Their reward: Credit in their career personnel file, and a place in U.S. military history.

Their identities: hidden, until one of them posted online an instantly iconic photo revealing their grinning faces to the world.

On Nov. 21, three female Marines — Pfc. Cristina Fuentes Montenegro, 25, Pfc. Julia Carroll, 18, and Pfc. Katie Gorz, 19 — became the first women to graduate from the Marine Corps’ enlisted infantry training course here at Camp Geiger. They were assigned to Delta Company, Infantry Training Battalion. A fourth woman, Pfc. Harlee Bradford, who was sidelined with a leg fracture, may join them in a few weeks if upon her recovery she can complete the program’s final Combat Fitness Test and Physical Fitness Test.

ITB, as Marines call it, is a mandatory course for enlisted personnel hoping to obtain an infantry military occupational specialty. It was opened to women this fall as part of the Marine Corps’ research to identify which additional ground combat jobs may lift their gender restrictions.

Fifteen female Marines reported to ITB on Sept. 24 alongside their male counterparts. Training challenges included progressively longer hikes, culminating during late October with a 12½-mile hump while weighed down with 90-pound packs. Ultimately, 11 women would drop out or be cut from the course, a 73 percent attrition rate.

In all, 222 men completed the course out of 266 who began it, officials said. Of those who did not graduate, 18 will join another company and try again. Lt. Col. Dave Wallis, the battalion’s commanding officer, said fewer than 10 male Marines will fail entirely, giving the men an attrition rate of three or four percent.

Marine Corps infantry specialties remain closed to women. These three graduates will receive credit for the course, but report to noninfantry MOS schools for further training. Gorz plans to pursue a logistics specialty. Fuentes Montenegro intends to become an aviation mechanic. Carroll will train in signals intelligence.

The Marine Corps continues to evaluate the possibility of opening infantry roles as part of the Pentagon’s Women in Service Restriction Review. Officials plan to send 300 women through ITB by next fall, though officials have said they won’t open any infantry fields before 2015 — and even then, the service could ask for an exception that would keep some jobs closed to women.

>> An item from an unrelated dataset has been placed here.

1. FeCoTe₂, 2D form, isotropic in-plane strain of +1.5%: MACE-MPA-0 (machine-learned potential) energy relative to the unstrained cell 2.176 meV/atom, mean in-plane stress, positive in tension 0.655 N/m
2. cubic Cs3Sb (Fm-3m), +2.4% uniaxial strain along [110], other dimensions held: DFT (PBEsol) energy relative to the unstrained cell 1.785 meV/atom, uniaxial stress, positive in tension 0.519 GPa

Already, two more companies, Echo and Alpha, began training with the battalion in October. Wallis said nine of the 13 women who began with Echo company remain while eight of nine remain in Alpha.

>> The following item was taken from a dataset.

Simulation summary

Formula & Case & Functional & Remark & Result \\
\hline
AlEt3 adsorbed on bare α-quartz SiO2(0001), closed by siloxane bridges & coverage 0.70 per nm², intact & HSE06-D3//r2SCAN+rVV10 & not checked against measurements; counts from the monomer, though the vapour can be largely dimers & binding energy to the surface (negative if bound) -0.79 eV \\
a-InGaZnO$_{4}$ with OH coverage of 6.9 nm⁻² & surface Ga atom (bonded to 3 O, and to O of the adsorbate; 1.1 Å below the adsorbate-free surface's top heavy atom) beside the adsorbed product of the step O-AlMe(OiPr)* + H2O → O-Al(OH)(OiPr)* + CH4 (earlier: AlMe2(OiPr) monomer binds at O-H and loses Me as CH4), coverage 0.86 × 10¹⁴ cm⁻² & r2SCAN ΔSCF on r2SCAN+rVV10 geometries & its lab check passed, but had no case like this; one small patch, and a learned potential made the glass; the surface is metastable, as it has a lower form; the product may have lower forms & Ga 2p3/2 BE shift from the substrate signal 0.83 eV; initial-state Ga 2p3/2 chemical shift referenced to the substrate signal 0.40 eV; Ga 2p3/2 final-state shift vs. the substrate line 0.43 eV \\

Bravo company, which kicked off its training cycle Nov. 12, has yet to drop one of its 22 female volunteers, Wallis said.

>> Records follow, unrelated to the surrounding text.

First-principles data

[PBEsol] wurtzite-type Al0.75Sc0.25N substituted with magnesium on 6.25% of the cation sites and compensating nitrogen vacancies on 2.08% of the nitrogen sites, stress-free, one quasi-random Al33Sc12Mg3N47 cell, single domain (remark: the same calculation in r2SCAN+rVV10 missed its lab check): d33 = 23.2 pm/V, d31 = -8.2 pm/V, d15 = -3.0 pm/V, effective piezoelectric coefficient d33,f of a clamped film along c = 13.15 pm/V
[r2SCAN+rVV10] Mg-substituted wurtzite ZnO (25% of all cation sites) with neighboring c-plane cation layers filled one by one, stress-free, Zn36Mg12O48 cell, single domain (remark: this method missed its lab check): d33 = 14.3 pm/V, d31 = -6.6 pm/V, d15 = -12.3 pm/V, effective piezoelectric coefficient d33,f of a clamped film along c = 7.04 pm/V
[LDA] polar orthorhombic (Pca21) HfO2 with Sn on 6.25% of the cation sites and uncompensated vacancies on 3.12% of the O sites, stress-free, one quasi-random Hf30Sn2O62 cell, single domain, axis 1 the long one and 3 along the polarization as counted from fluorite (remark: not checked against measurements): d33 = -2.1 pm/V, d31 = -2.1 pm/V, d32 = -2.8 pm/V, d15 = -2.4 pm/V, d24 = 7.2 pm/V, effective piezoelectric coefficient d33,f of a clamped film along c = -3.72 pm/V
[r2SCAN] Sc,H-codoped polar orthorhombic HfO2 (Pca2₁) with Sc on 3.12% of cation sites and H on 1.56% of anion sites, stress-free, one quasi-random Hf31ScO63H cell, single domain, axis 1 the long one and 3 along the polarization as counted from fluorite (remark: not checked against measurements): d33 = -1.4 pm/V, d31 = -3.5 pm/V, d32 = -1.8 pm/V, d15 = -3.1 pm/V, d24 = 6.2 pm/V, effective piezoelectric coefficient d33,f of a clamped film along c = -2.94 pm/V
[r2SCAN] Y-substituted wurtzite AlN (8.33% of all cation sites) with substitution limited to every second c-plane cation layer, stress-free, Al44Y4N48 cell, single domain (remark: the same calculation in r2SCAN+rVV10 missed its lab check): d33 = 6.2 pm/V, d31 = -2.6 pm/V, d15 = -3.3 pm/V, effective piezoelectric coefficient d33,f of a clamped film along c = 4.54 pm/V
[HSE06] wz-ZnO:Li,Y with 4.17% Li and 4.17% Y as percentages of all cation sites, stress-free, one quasi-random Zn44Li2Y2O48 cell, single domain (remark: the same calculation in r2SCAN+rVV10 missed its lab check): d33 = 14.5 pm/V, d31 = -6.6 pm/V, d15 = -10.5 pm/V, effective piezoelectric coefficient d33,f of a clamped film along c = 7.37 pm/V
[PBEsol] wurtzite AlN with Mg on 8.33% of the cation sites and Ta on 4.17% of the cation sites, stress-free, one quasi-random Al42Mg4Ta2N48 cell, single domain (remark: the same calculation in r2SCAN+rVV10 missed its lab check): d33 = 8.4 pm/V, d31 = -3.3 pm/V, d15 = -3.1 pm/V, effective piezoelectric coefficient d33,f of a clamped film along c = 5.96 pm/V
[r2SCAN] polar orthorhombic (Pca2_1) HfO2, Al on 3.12% of cation sites, Gd on 3.12% of cation sites, compensating O vacancies on 1.56% of O sites, stress-free, one quasi-random Hf30AlGdO63 cell, single domain, axis 1 the long one and 3 along the polarization as counted from fluorite (remark: not checked against measurements): d33 = -1.8 pm/V, d31 = -5.0 pm/V, d32 = -1.3 pm/V, d15 = -4.0 pm/V, d24 = 7.7 pm/V, effective piezoelectric coefficient d33,f of a clamped film along c = -3.44 pm/V
[r2SCAN+rVV10] wurtzite BeO with Mg on 16.7% of the cation sites, stress-free, one quasi-random Be40Mg8O48 cell, single domain (remark: not checked against measurements): d33 = 3.9 pm/V, d31 = -1.7 pm/V, d15 = -1.4 pm/V, effective piezoelectric coefficient d33,f of a clamped film along c = 2.82 pm/V
[r2SCAN+rVV10] polar Pca2₁ Hf0.5Zr0.5O2 containing Mg on 3.12% of cation sites together with compensating O-site vacancies on 1.56% of O sites, stress-free, one quasi-random Zr16Hf15MgO63 cell, single domain, axis 1 the long one and 3 along the polarization as counted from fluorite (remark: not checked against measurements): d33 = -1.9 pm/V, d31 = -2.2 pm/V, d32 = -2.6 pm/V, d15 = -2.6 pm/V, d24 = 7.9 pm/V, effective piezoelectric coefficient d33,f of a clamped film along c = -3.45 pm/V
[r2SCAN+rVV10] polar orthorhombic (Pca21) HfO2 with Gd on 6.25% of the cation sites, Sc on 6.25% of the cation sites and compensating vacancies on 3.12% of the O sites, stress-free, one quasi-random Hf28Gd2Sc2O62 cell, single domain, axis 1 the long one and 3 along the polarization as counted from fluorite (remark: not checked against measurements): d33 = -1.9 pm/V, d31 = -1.1 pm/V, d32 = -2.3 pm/V, d15 = -0.9 pm/V, d24 = 7.1 pm/V, effective piezoelectric coefficient d33,f of a clamped film along c = -3.00 pm/V
[LDA] wz-GaN:Ca,Si with 16.7% Ca and 16.7% Si as percentages of all cation sites, stress-free, one quasi-random Ga32Ca8Si8N48 cell, single domain (remark: the same calculation in r2SCAN+rVV10 missed its lab check; functionals disagree widely): d33 = 4.8 pm/V, effective piezoelectric coefficient d33,f of a clamped film along c = 3.06 pm/V
[r2SCAN+rVV10] polar orthorhombic (Pca2_1) Hf0.5Zr0.5O2, Y on 6.25% of cation sites, Ge on 3.12% of cation sites, compensating O vacancies on 1.56% of O sites, stress-free, one quasi-random Zr15Hf14Y2GeO63 cell, single domain, axis 1 the long one and 3 along the polarization as counted from fluorite (remark: not checked against measurements; functionals disagree widely): d33 = -1.6 pm/V, effective piezoelectric coefficient d33,f of a clamped film along c = -3.06 pm/V
[LDA] wz-AlN:Ca,Zr with 12.5% Ca and 12.5% Zr as percentages of all cation sites, stress-free, one quasi-random Al36Ca6Zr6N48 cell, single domain (remark: the same calculation in r2SCAN+rVV10 missed its lab check): d33 = 17.3 pm/V, d31 = -6.6 pm/V, d15 = -3.7 pm/V, effective piezoelectric coefficient d33,f of a clamped film along c = 10.08 pm/V
[r2SCAN] polar orthorhombic (Pca21) Hf0.5Zr0.5O2 with V on 12.5% of the cation sites and N on 6.25% of the anion sites, stress-free, one quasi-random Hf14Zr14V4O60N4 cell, single domain, axis 1 the long one and 3 along the polarization as counted from fluorite (remark: not checked against measurements; the polar phase is strongly distorted; uncertain, as one strain is very soft): d33 = -4.2 pm/V, d31 = -12.5 pm/V, d32 = 1.0 pm/V, d15 = -14.8 pm/V, d24 = 7.9 pm/V
[r2SCAN+rVV10] cation-deficient wurtzite Al0.75Sc0.25N with 6.25% of cation sites vacant to compensate Si on 18.8% of cation sites, stress-free, one quasi-random Al24Sc12Si9N48 cell, single domain (remark: this method missed its lab check): d33 = 20.2 pm/V, d31 = -6.5 pm/V, d15 = -1.8 pm/V, effective piezoelectric coefficient d33,f of a clamped film along c = 13.10 pm/V
[PBEsol] wurtzite AlN with In on 12.5% of the cation sites and La on 12.5% of the cation sites, stress-free, one quasi-random Al36In6La6N48 cell, single domain (remark: the same calculation in r2SCAN+rVV10 missed its lab check): d33 = 9.0 pm/V, d31 = -4.0 pm/V, d15 = -7.4 pm/V, effective piezoelectric coefficient d33,f of a clamped film along c = 5.90 pm/V
[r2SCAN+rVV10] wurtzite-structure Al0.67Sc0.33N with 2.08% of its cation sites occupied by La, stress-free, one quasi-random Al31Sc16LaN48 cell, single domain (remark: this method missed its lab check): d33 = 22.4 pm/V, d31 = -8.2 pm/V, d15 = -3.2 pm/V, effective piezoelectric coefficient d33,f of a clamped film along c = 12.07 pm/V
[r2SCAN] Al-doped ferroelectric HfO2 (Pca21, 6.25% cation substitution, 1.56% of O sites vacant for charge compensation) with dopants filling adjacent (001) cation planes one after another, stress-free, Hf30Al2O63 cell, single domain, axis 1 the long one and 3 along the polarization as counted from fluorite (remark: not checked against measurements): d33 = -2.5 pm/V, d31 = -7.7 pm/V, d32 = -0.5 pm/V, d15 = -8.1 pm/V, d24 = 6.0 pm/V, effective piezoelectric coefficient d33,f of a clamped film along c = -4.15 pm/V
[PBEsol] wurtzite-structure AlN with 25% of its cation sites occupied by Yb, stress-free, one quasi-random Al36Yb12N48 cell, single domain (remark: the same calculation in r2SCAN+rVV10 missed its lab check): d33 = 15.1 pm/V, d31 = -6.1 pm/V, d15 = -4.0 pm/V, effective piezoelectric coefficient d33,f of a clamped film along c = 8.80 pm/V
[r2SCAN] wurtzite AlN with Sc on 27.1% of the cation sites, stress-free, one quasi-random Al35Sc13N48 cell, single domain: d33 = 14.6 pm/V, d31 = -5.4 pm/V, d15 = -2.4 pm/V, effective piezoelectric coefficient d33,f of a clamped film along c = 8.85 pm/V
[r2SCAN] Gd- and Ta-codoped o-ZrO2 (Pca2₁), Gd at 3.12% and Ta at 3.12% of the cation sublattice, stress-free, one quasi-random Zr30GdTaO64 cell, single domain, axis 1 the long one and 3 along the polarization as counted from fluorite (remark: not checked against measurements): d33 = -2.0 pm/V, d31 = -4.5 pm/V, d32 = -2.8 pm/V, d15 = -3.9 pm/V, d24 = 9.0 pm/V, effective piezoelectric coefficient d33,f of a clamped film along c = -4.19 pm/V
[PBEsol] B4-type AlN with 25% of its cation sites occupied by Y, columnar dopant ordering along the c axis, stress-free, Al36Y12N48 cell, single domain (remark: the same calculation in r2SCAN+rVV10 missed its lab check): d33 = 11.4 pm/V, d31 = -4.8 pm/V, d15 = -5.2 pm/V, effective piezoelectric coefficient d33,f of a clamped film along c = 7.47 pm/V
[r2SCAN] wz-GaN:Mg,W with 6.25% Mg and 2.08% W as percentages of all cation sites, stress-free, one quasi-random Ga44Mg3WN48 cell, single domain (remark: the same calculation in r2SCAN+rVV10 missed its lab check): d33 = 3.0 pm/V, d31 = -1.5 pm/V, d15 = -2.9 pm/V, effective piezoelectric coefficient d33,f of a clamped film along c = 2.18 pm/V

During the graduation ceremony, Wallis congratulated the Marines on their achievement. “I have two messages for you.” he said. “The first is this: You are prepared. No matter where you go, the training you received will fare you well.”

The second message, Wallis said, was first captured in an iconic recruiting poster depicting a Marine drill instructor locking eyeballs with a sheepish recruit. “We don’t promise you a rose garden,” it says.

“You have to fight for that job. You have to earn it,” Wallis told the Marines. “Never stop challenging yourself, never stop moving forward.”

Marine Corps Times was present for the graduation ceremony, after which the media was allowed to interview Carroll, Fuentes Montenegro and two of their male classmates, Pfcs. Trent Wetzel and Daniel Lemustundidor. Gorz, who was chosen to be a squad leader during the course, according to media reports, declined to be interviewed.

Excerpts from the discussion, edited for space and clarity:

Q.
Why did you volunteer for infantry training, knowing you wouldn’t be able to pick up an infantry MOS

Fuentes Montenegro: I did the training because it was going to make me a better Marine, a more prepared Marine.

Carroll: The extra training. It’s very valuable, especially since women in noncombat MOSs may see combat.

Q.
What was the hardest part of the course?

Carroll: It was just training day-in and day-out. That was the toughest part; the constant training.

Fuentes Montenegro: Every day had a challenge because the gear that we use, it’s heavy. We have to keep up with [the men] ... even walking in formation, our strides are shorter. So every day was a challenge physically for us.

Q. Was it ever hard to keep going, knowing you had the option of quitting at any time?

Carroll: Quitting was never an option for me. I don’t believe in quitting. So the fact that I could quit any time, technically, legally, it didn’t mean anything. I was never going to quit.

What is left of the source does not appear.